With the knowledge that the probability of a hash collision is (see: Hash Collision Probabilities):
1 - e^((-k * (k - 1)) / (2 * n))
Where k is the number of input values and n is the number of possible hash values. I want to find the solution for n, given the probability of collisions is z:
1 - e^((-k * (k - 1)) / (2 * n)) - z = 0
Utilizing Mathematica, I entered:
Reduce[1 - e^((-k*(k-1))/(2*n)) - z == 0, n]
Output:
C[1] \[Element] Integers
&& -1 + z != 0
&& ((n != 0 && (k == 0 || k == 1) && z == 0)
|| (2 I \[Pi] C[1] + Log[1/(1 - z)] != 0 && (-1 + k) k != 0
&& n == ((-1 + k) k)/(2 (2 I \[Pi] C[1] + Log[1/(1 - z)]))))
Now, I'm not sure what value to use for C[1] and the meaning of 'I'. I need to translate the equation into C code.
If I instead use Solve and limit the domain to Reals:
I get:
$$n = \frac{-k + k^2}{2log(\frac{1}{1 - z})}$$
Where (0 < k < 1 && 0 < z < 1) || (0 < k < 1 && z < 0) || (k > 1 && 0 < z < 1) || (k > 1 && z < 0) || (k < 0 && 0 < z < 1) || (k < 0 && z < 0)

### Exercise
Three things to look up in the post on hash collision probability:
(a) What do k and n stand for?
(b) Into what kind of code does the equation need to be translated?
(c) To which domain is the solution limited when Solve is used instead?

### Provided information
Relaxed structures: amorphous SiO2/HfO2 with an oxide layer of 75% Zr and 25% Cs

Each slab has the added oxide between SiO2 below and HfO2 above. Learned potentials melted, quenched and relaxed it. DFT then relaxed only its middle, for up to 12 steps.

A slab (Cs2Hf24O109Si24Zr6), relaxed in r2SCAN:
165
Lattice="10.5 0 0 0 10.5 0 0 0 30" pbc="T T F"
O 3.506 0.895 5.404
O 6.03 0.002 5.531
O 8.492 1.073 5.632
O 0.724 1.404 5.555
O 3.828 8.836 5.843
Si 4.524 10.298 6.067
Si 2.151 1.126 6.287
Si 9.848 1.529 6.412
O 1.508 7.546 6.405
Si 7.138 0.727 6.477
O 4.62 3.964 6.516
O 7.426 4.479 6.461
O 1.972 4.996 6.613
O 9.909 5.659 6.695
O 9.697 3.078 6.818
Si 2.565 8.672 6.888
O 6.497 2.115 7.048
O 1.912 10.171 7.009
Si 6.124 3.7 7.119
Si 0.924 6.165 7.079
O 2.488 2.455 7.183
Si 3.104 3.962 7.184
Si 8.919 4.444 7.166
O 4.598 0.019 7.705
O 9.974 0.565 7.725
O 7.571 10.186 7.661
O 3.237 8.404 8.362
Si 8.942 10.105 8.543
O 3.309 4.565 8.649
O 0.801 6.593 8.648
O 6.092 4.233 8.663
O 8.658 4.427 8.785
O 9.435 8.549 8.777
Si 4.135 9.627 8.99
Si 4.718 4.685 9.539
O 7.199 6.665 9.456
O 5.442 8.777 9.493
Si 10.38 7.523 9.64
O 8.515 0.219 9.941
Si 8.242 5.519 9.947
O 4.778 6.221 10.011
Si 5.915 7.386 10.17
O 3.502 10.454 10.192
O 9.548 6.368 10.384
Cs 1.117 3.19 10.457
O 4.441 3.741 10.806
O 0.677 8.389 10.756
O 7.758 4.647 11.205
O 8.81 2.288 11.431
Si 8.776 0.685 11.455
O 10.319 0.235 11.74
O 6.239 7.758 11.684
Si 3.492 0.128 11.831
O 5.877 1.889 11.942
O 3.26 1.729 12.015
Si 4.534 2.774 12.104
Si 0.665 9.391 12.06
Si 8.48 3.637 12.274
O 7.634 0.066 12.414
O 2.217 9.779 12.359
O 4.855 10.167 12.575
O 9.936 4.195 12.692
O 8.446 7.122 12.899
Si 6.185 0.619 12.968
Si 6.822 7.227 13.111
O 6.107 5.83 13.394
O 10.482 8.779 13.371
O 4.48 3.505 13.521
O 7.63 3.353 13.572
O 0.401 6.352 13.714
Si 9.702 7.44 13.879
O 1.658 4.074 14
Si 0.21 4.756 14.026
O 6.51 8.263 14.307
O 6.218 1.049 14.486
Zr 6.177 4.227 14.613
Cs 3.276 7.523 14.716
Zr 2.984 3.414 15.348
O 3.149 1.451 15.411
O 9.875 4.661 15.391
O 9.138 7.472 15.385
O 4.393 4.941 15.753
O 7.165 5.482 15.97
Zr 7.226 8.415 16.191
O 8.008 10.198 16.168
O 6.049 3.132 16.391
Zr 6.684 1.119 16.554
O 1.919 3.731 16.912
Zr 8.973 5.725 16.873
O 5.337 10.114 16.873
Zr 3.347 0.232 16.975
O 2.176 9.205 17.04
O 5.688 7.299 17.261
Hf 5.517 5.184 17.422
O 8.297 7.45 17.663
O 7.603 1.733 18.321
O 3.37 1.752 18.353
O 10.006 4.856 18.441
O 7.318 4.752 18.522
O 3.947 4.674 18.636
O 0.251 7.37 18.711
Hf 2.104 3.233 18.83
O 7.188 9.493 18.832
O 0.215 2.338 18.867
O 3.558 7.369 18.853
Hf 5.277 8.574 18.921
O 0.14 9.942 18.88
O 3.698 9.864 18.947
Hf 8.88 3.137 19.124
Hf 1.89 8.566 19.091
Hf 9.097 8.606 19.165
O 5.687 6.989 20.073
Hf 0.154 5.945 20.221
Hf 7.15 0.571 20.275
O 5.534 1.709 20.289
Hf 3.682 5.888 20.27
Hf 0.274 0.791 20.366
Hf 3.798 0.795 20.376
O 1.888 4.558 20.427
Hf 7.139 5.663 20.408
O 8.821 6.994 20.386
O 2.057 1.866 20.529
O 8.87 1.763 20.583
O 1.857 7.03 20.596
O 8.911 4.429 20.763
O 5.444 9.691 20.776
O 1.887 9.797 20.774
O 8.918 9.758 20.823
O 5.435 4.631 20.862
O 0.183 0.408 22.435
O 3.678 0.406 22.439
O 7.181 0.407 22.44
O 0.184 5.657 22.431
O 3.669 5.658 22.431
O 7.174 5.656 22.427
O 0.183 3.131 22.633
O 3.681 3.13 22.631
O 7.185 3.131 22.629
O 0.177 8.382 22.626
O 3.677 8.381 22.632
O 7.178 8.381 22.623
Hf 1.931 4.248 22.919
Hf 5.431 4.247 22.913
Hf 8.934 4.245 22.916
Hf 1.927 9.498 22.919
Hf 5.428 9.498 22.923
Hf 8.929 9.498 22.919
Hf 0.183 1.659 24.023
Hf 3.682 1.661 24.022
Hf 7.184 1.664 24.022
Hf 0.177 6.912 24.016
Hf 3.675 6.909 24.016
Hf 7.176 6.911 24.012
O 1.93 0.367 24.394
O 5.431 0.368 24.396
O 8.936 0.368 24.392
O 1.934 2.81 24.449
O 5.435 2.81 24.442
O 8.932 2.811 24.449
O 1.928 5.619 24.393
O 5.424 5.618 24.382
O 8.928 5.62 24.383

--

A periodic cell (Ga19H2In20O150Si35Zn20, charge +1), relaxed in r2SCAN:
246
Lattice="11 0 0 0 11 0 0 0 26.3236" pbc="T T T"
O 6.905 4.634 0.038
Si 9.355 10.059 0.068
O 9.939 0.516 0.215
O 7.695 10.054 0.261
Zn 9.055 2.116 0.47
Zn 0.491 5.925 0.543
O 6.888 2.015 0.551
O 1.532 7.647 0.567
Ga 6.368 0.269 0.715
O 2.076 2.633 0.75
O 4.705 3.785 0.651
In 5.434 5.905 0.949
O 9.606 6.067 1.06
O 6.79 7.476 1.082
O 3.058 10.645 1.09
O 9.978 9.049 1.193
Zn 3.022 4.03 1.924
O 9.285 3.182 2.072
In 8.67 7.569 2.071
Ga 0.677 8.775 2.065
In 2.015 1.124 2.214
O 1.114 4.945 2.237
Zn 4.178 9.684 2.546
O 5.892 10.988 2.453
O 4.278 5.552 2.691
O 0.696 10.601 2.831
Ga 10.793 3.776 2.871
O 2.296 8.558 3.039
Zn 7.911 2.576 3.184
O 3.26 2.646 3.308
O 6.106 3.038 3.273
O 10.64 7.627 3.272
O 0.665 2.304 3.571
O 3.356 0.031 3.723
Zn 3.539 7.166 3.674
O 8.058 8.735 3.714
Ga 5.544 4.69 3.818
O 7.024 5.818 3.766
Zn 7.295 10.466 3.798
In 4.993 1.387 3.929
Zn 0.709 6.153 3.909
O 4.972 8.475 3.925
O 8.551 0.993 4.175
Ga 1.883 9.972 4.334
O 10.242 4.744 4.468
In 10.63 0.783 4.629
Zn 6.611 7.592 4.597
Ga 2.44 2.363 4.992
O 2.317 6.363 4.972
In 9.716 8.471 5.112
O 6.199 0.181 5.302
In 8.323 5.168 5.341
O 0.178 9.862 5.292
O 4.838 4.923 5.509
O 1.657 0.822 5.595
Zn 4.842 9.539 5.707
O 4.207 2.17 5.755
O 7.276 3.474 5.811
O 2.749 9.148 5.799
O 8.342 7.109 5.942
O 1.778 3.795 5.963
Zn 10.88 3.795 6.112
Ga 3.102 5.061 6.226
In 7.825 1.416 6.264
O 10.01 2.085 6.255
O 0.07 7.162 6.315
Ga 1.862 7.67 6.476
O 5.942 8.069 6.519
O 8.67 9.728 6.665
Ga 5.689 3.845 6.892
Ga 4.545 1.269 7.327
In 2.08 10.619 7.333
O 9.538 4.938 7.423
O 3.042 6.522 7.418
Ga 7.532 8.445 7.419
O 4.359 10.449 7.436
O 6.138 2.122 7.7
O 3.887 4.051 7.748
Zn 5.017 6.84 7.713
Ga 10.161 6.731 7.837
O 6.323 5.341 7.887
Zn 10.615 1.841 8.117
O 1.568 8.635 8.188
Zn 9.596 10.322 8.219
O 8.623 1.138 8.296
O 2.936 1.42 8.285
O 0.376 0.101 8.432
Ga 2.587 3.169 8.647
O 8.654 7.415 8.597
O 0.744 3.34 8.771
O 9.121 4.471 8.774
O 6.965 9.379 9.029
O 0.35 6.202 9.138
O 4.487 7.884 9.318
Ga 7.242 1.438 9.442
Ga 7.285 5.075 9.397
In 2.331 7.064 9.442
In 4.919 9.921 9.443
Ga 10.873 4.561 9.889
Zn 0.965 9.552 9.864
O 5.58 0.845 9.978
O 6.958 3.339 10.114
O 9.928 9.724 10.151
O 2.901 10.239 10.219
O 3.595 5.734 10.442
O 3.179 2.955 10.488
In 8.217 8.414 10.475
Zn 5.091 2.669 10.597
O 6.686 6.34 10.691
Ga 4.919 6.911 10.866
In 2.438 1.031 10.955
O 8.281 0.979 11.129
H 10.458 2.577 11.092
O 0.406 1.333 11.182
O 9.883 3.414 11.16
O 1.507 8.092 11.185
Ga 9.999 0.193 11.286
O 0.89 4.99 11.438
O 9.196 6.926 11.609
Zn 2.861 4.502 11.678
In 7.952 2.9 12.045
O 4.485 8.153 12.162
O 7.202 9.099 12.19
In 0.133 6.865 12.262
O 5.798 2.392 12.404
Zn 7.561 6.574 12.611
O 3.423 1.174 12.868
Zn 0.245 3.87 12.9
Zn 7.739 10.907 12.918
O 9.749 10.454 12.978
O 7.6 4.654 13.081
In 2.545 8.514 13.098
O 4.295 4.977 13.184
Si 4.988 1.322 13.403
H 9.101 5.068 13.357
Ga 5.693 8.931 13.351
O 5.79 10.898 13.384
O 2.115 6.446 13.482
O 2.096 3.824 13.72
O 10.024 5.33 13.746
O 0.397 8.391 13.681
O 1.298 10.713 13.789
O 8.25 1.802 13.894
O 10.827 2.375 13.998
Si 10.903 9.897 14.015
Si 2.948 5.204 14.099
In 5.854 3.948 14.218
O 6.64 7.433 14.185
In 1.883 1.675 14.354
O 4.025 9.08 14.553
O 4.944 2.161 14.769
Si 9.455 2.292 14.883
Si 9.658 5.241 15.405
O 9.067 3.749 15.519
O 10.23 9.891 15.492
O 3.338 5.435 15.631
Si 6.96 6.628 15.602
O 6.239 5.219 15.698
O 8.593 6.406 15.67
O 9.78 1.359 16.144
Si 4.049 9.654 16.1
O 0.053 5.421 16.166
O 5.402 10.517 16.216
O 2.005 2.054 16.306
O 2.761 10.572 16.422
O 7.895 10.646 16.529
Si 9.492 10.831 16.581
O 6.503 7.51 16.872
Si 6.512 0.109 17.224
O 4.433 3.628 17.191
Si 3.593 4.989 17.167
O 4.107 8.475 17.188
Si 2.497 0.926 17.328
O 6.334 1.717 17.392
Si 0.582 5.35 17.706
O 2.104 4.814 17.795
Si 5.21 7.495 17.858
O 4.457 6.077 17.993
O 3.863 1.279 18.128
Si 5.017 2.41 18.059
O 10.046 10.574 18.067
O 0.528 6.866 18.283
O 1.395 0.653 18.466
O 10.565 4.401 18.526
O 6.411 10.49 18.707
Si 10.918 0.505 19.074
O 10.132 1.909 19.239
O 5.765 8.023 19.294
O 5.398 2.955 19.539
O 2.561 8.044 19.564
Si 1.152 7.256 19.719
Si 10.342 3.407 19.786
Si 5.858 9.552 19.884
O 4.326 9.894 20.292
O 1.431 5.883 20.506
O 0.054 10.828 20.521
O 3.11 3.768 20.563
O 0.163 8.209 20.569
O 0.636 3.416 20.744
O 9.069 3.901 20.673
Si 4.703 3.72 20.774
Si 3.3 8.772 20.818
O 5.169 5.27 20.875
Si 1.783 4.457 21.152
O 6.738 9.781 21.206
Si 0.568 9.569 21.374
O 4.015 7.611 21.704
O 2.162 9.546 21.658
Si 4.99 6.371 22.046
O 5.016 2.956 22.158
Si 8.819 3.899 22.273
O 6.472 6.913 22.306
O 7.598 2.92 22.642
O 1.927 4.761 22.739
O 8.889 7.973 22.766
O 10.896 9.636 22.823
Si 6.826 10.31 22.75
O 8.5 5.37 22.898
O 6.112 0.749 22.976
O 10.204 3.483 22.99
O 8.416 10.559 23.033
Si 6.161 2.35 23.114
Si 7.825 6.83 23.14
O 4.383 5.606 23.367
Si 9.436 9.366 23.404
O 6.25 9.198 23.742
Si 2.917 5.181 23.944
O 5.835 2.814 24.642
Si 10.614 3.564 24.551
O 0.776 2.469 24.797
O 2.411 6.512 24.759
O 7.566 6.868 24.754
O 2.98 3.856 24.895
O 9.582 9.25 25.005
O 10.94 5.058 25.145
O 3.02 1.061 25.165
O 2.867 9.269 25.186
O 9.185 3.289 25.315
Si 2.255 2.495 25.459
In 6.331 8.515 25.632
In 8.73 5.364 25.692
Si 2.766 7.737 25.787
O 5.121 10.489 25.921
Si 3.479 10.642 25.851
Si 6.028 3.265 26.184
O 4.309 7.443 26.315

### Exercise solution
(a) k is the number of input values, and n is the number of possible hash values.
(b) C code.
(c) Reals.